The Smithereens pull some new strings for show at Towson Center @

October 25, 1991|By Nestor Aparicio | Nestor Aparicio,Evening Sun Staff

If you were to have your picture taken with Bruce Springsteen, it would be easy to make the world believe you were best friends.

For The Smithereens, who have also toiled in the bars on the New Jersey shoreline, the hometown connection was almost too simple.

None of the members in the band even know Springsteen that well. But there it was in Rolling Stone -- a picture of the band and Springsteen.

"It's funny, because Luther Vandross, Motley Crue, Alannah Myles and Richie Sambora were all doing work at that studio at the same time," said singer Pat DiNizio, whose band will perform at the Towson Center tonight. "I just ran into Bruce in the lounge and asked him if he'd take a shot with us and he said 'Yes.'

"We are in show business, aren't we?" DiNizio said with a chuckle.

It has taken almost 10 years, but The Smithereens are no longer New Jersey's "other" upstart act.

One week into a tour supporting their fourth album, "Blow Up," The Smithereens are also no longer just a well-kept secret for the college and alternative music set.

"Blow Up" marks a new direction for the guitar-laden quartet that crunched rock radio with "Blood and Roses," "Behind the Wall of Sleep" and "A Girl Like You."

On "Blow Up," DiNizio, guitarist Jim Babjak, bassist Mike Mesaros and drummer Dennis Diken gave the work an easier touch, bringing in a string section for several songs and collaborating with writers Diane Warren and Julian Lennon for a pair of songs.

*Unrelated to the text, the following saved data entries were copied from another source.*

{"compound": "CHNH adsorbed on Ru(10-15)", "method": "rev-vdW-DF2", "shortest adsorbate-to-substrate C–Ru bond distance [Å]": 2.10, "shortest adsorbate-to-substrate H–Ru bond distance [Å]": 1.93, "shortest adsorbate-to-substrate N–Ru bond distance [Å]": 2.12, "internal C-H bond length of the adsorbate [Å]": 1.18, "internal C-N bond length of the adsorbate [Å]": 1.42, "internal N-H bond length of the adsorbate [Å]": 1.03}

First-principles data

crystal, space group, observed, method, volume [Å³ per atom]
monoclinic IrGa, #12, IrGa (Pm-3m): volume 13.55 Å³/atom (diffraction), r²SCAN, 14
LaSc2, C2/m, -, r²SCAN, 29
Computed values

- Hf3ZrO8 [P-4m2], +2% biaxial strain in the (100) plane: PET-MAD-S 1.6 (machine-learned potential) strain energy per atom 8.112 meV atom⁻¹, average in-plane stress (tensile positive) 5.444 GPa
- trigonal ordered CdS0.5Se0.5 [P3m1], +2.25% (11-20) biaxial strain: MACE-MPA-0+D3(BJ) (machine-learned potential) strain energy per atom 5.714 meV atom⁻¹, average in-plane stress (tensile positive) 1.548 GPa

Computed values

At the bond-order (force field) level, cinnabar-phase CdTe ((10-10) plane strained biaxially by +3%) shows a total energy per atom referenced to zero strain of 10.10 meV per atom and an average in-plane stress (σxx + σyy)/2 (tensile > 0) of 1.736 GPa. At the DFT-PBEsol level, TaWAl6 [P4/mmm] shows a density of states within about 0.2 eV of the Fermi energy of 0.595 states/eV per atom. At the PW91 level, a sheet of InBi2SbTe6 (remark: doubtful) shows an IP of 5.31 eV. According to PBE+D3(BJ), Bi2S [P-3m1] has a mean atomic volume of 28.5 A^3/atom. According to PBE+D3(BJ), AlBP2 [Amm2] has a ρ_calc of 2.215 g cm⁻³, a mean nearest-neighbour distance of 1.988 Å, a length of lattice vector a of 6.794 Å, a lattice parameter b of 3.476 Å, a unit cell dimension c of 19.00 Å and a mean first-shell distance at the P site of 1.981 Å. According to DFT-PBE, TaAl2 [Fm-3m] has a mean atomic volume of 20.5 A^3/atom. At the PBE+D3(BJ) level, ZrHf3S8 [P2/m] (remark: doubtful) shows an effective mass of electrons of 0.55 m₀. According to DFT-PBEsol, Sn3C2Ge [P3m1] (at 4 GPa) has a relative change in volume ΔV/V0 of -4.968 %. At the vdW-DF2 level, SnS [P63/mmc] shows a density of states within about 0.2 eV of the Fermi energy of 0.032 states/eV per atom, a Voigt–Reuss–Hill shear modulus of 21.87 GPa, a Young's modulus (Voigt–Reuss–Hill average) of 56.11 GPa and an energy relative to the Pnma phase of 96.21 meV per atom. In experiments on SnS (Pnma), the shear modulus is 23.1 GPa (at room temperature, from the speeds of sound, on a sintered polycrystal) and the Young's modulus is 39.6 GPa (ultrasonic pulse echo). At the TPSS level, NiFe2Ru [P4/mmm] (under 20 GPa pressure) shows a theoretical band gap Eg of 0.00 eV. According to PET-OMat-S+D3(BJ) (machine-learned potential), WMo3S8 [Imm2] has a mean atomic volume of 17.5 A^3/atom. At the GW (G0W0@PBE) level, ZrO2 [P42/nmc] (+2% biaxial strain in the (001) plane, other dimensions held) shows a theoretical band gap Eg of 5.09 eV. In the lab, unstrained ZrO2 (tetragonal, P42/nmc) shows a band gap of 5.78 eV (direct).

Even Babjak's 5-year-old son, Max, sings a few lines in a song.

For DiNizio, who likens the pains of songwriting to root canals, this effort gave him inspiration to experiment with The Smithereens' patented retro-1960s guitar rock sound.

"It's challenging constantly reinventing yourself musically and starting from scratch with each album," DiNizio said. The other members "were perhaps baffled initially by the demos I was sending them when I was writing. The strings were done on a keyboard, but it did make sense in the context of the song. When we got together we liked it and we thought we owed it to ourselves to give it a try."

The results are immediately evident on "Too Much Passion" and "Anywhere You Are," a jazz number with a bossa nova/samba feel.

But for The Smithereens' purists, there are some heavier sounds to be found in "Top of the Pops," "Tell Me Where Did Things Go So Wrong" and "Girl in Room 12." And for the live audience, The Smithereens have rearranged the songs, dropping the strings for the crunch.

"We're still essentially a guitar band," DiNizio said. "There's tons of

guitar all over the place on the album."